During an extraordinary evidentiary hearing in Savannah, a federal district judge admitted that the case was not ‘iron clad’. Troy Davis may well have been guilty, but at the same time it seems to go against generally accepted logic to put to death a man when it is not absolutely certain that it was he who committed the crime.
If it is eventually proven that Troy Davis was not the killer of Officer MacPhail, the off-duty policeman murdered in 1989, then it would not be the first such miscarriage of justice in the American judicial system. Teresa Lewis, the first American to be put to death by lethal injection, was executed despite evidence that her IQ was so low that she could almost be considered intellectually disabled. Likewise, in 2004 Cameron Todd Willingham was put to death for starting a fire that killed his three children. Not only were the claims made by the prosecution that he abused his kids dismissed by Willingham’s wife, but an inspection of the case found that there was no clear proof that the fire was actually arson. Despite all of this evidence, Governor Rick Perry (now a candidate for the Republican Party Presidential nomination) had him executed and continues to maintain that the evidence used to convict Willingham was sound.
Supporters of the death penalty have argued that Troy Davis had 22 years to prove that he was not guilty of the crime, and that in the end he had not done so successfully. While it is true that there will probably never be a final answer to who killed Officer MacPhail back in 1989, there is such doubt now on Davis’ conviction that it was surely reckless of the state of Georgia to go ahead with this execution. Indeed, one has to question whether in the UK the defendant would not be asking for their conviction to be quashed, undermined as the original evidence seems to be.
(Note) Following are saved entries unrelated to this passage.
DFT results

Calculations on VTa8 [I4/mmm] with DFT (PBEsol) yield a C<sub>33</sub> of 287.1 GPa, a C<sub>44</sub> of 69.13 GPa, a Poisson's ratio (Hill) of 0.355, a polycrystalline P-wave velocity of 4.267 km s⁻¹, a shear sound speed (polycrystalline) of 2.021 km s⁻¹ and a Debye temperature Θ<sub>D</sub> from the average sound velocity of 262.3 K.
Calculations on NbPd5Si [P4/mmm] with r2SCAN meta-GGA yield a C<sub>33</sub> of 280.7 GPa, a C<sub>44</sub> of 62.04 GPa, a Poisson's ratio (Hill) of 0.362, a polycrystalline P-wave velocity of 5.219 km s⁻¹, a shear sound speed (polycrystalline) of 2.427 km s⁻¹ and a Debye temperature Θ<sub>D</sub> from the average sound velocity of 327.9 K.
Calculations on silver gallium sulfide [P-4m2, No. 115] with vdW-DF-cx yield a C<sub>33</sub> of 102.9 GPa, a C<sub>44</sub> of 18.21 GPa, a Poisson's ratio (Hill) of 0.386, a polycrystalline P-wave velocity of 4.448 km s⁻¹, a shear sound speed (polycrystalline) of 1.917 km s⁻¹ and a Debye temperature Θ<sub>D</sub> from the average sound velocity of 231.8 K. In experiments on AgGaS2 (I-42d), the Poisson's ratio is 0.37 and the Debye temperature is 255 K (T -> 0 K).
Calculations on Sb<sub>2</sub>S<sub>2</sub>Se [R-3m, No. 166] with r²SCAN+D3(BJ) yield a C<sub>33</sub> of 38.33 GPa, a C<sub>44</sub> of 19.23 GPa and a Poisson's ratio (Hill) of 0.246.
Calculations on LiIrPb2O6 [R3] with r2SCAN meta-GGA yield a C<sub>33</sub> of 67.37 GPa, a C<sub>44</sub> of 32.36 GPa, a Poisson's ratio (Hill) of 0.281, a polycrystalline P-wave velocity of 3.531 km s⁻¹, a shear sound speed (polycrystalline) of 1.947 km s⁻¹ and a Debye temperature Θ<sub>D</sub> from the average sound velocity of 277.8 K.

Either way, Troy Davis went to his grave proclaiming his innocence to the end. He addressed the family of Mark MacPhail in his final words, saying, “The incident that night was not my fault. I did not have a gun. I did not personally kill your son, father, and brother. I am innocent.” He finished by addressing “those who are about to take my life, may God have mercy on your souls, may God bless your souls.”
It is probable that a miscarriage of justice may well have occurred in this case, though it is almost certain that there will be no abolition of the death penalty in the US following this case, despite fresh calls for it to be abolished from some corners. Rather ominously, Governor Perry’s record of presiding over more executions than any US Governor in history is seen as a good thing for his Presidential campaign.
A sycophantic article written for The Daily Cougar, the student newspaper of the University of Houston, applauded Perry for his record on the death penalty and his ‘strong’ approach to crime. This despite admitting “In these modern times, the death penalty has been demonized by its opponents as uncivilized and obsolete… [much] of Europe, Australia, Mexico, Canada and parts of Southern Africa have completely abolished the death penalty in their countries, equalling 96 countries in total.” The article considers this to be a positive thing, and claims that “to regard a system as wholly perfect and as impossible to fail would just be naïve and outright foolish.” The article seems not to realise that there is in fact already a system that never causes the death of innocents when it comes to convicting murderers – it is called a life sentence.
There must at some point come a realisation that the death penalty brings very few practical benefits and some overwhelmingly negative potential consequences. No wonder Georgia took 22 years to put Troy Davis to death – there were enough holes in the case for legitimate doubt to delay the execution for decades. When this is the case, something as important as a person’s life should not be gambled upon.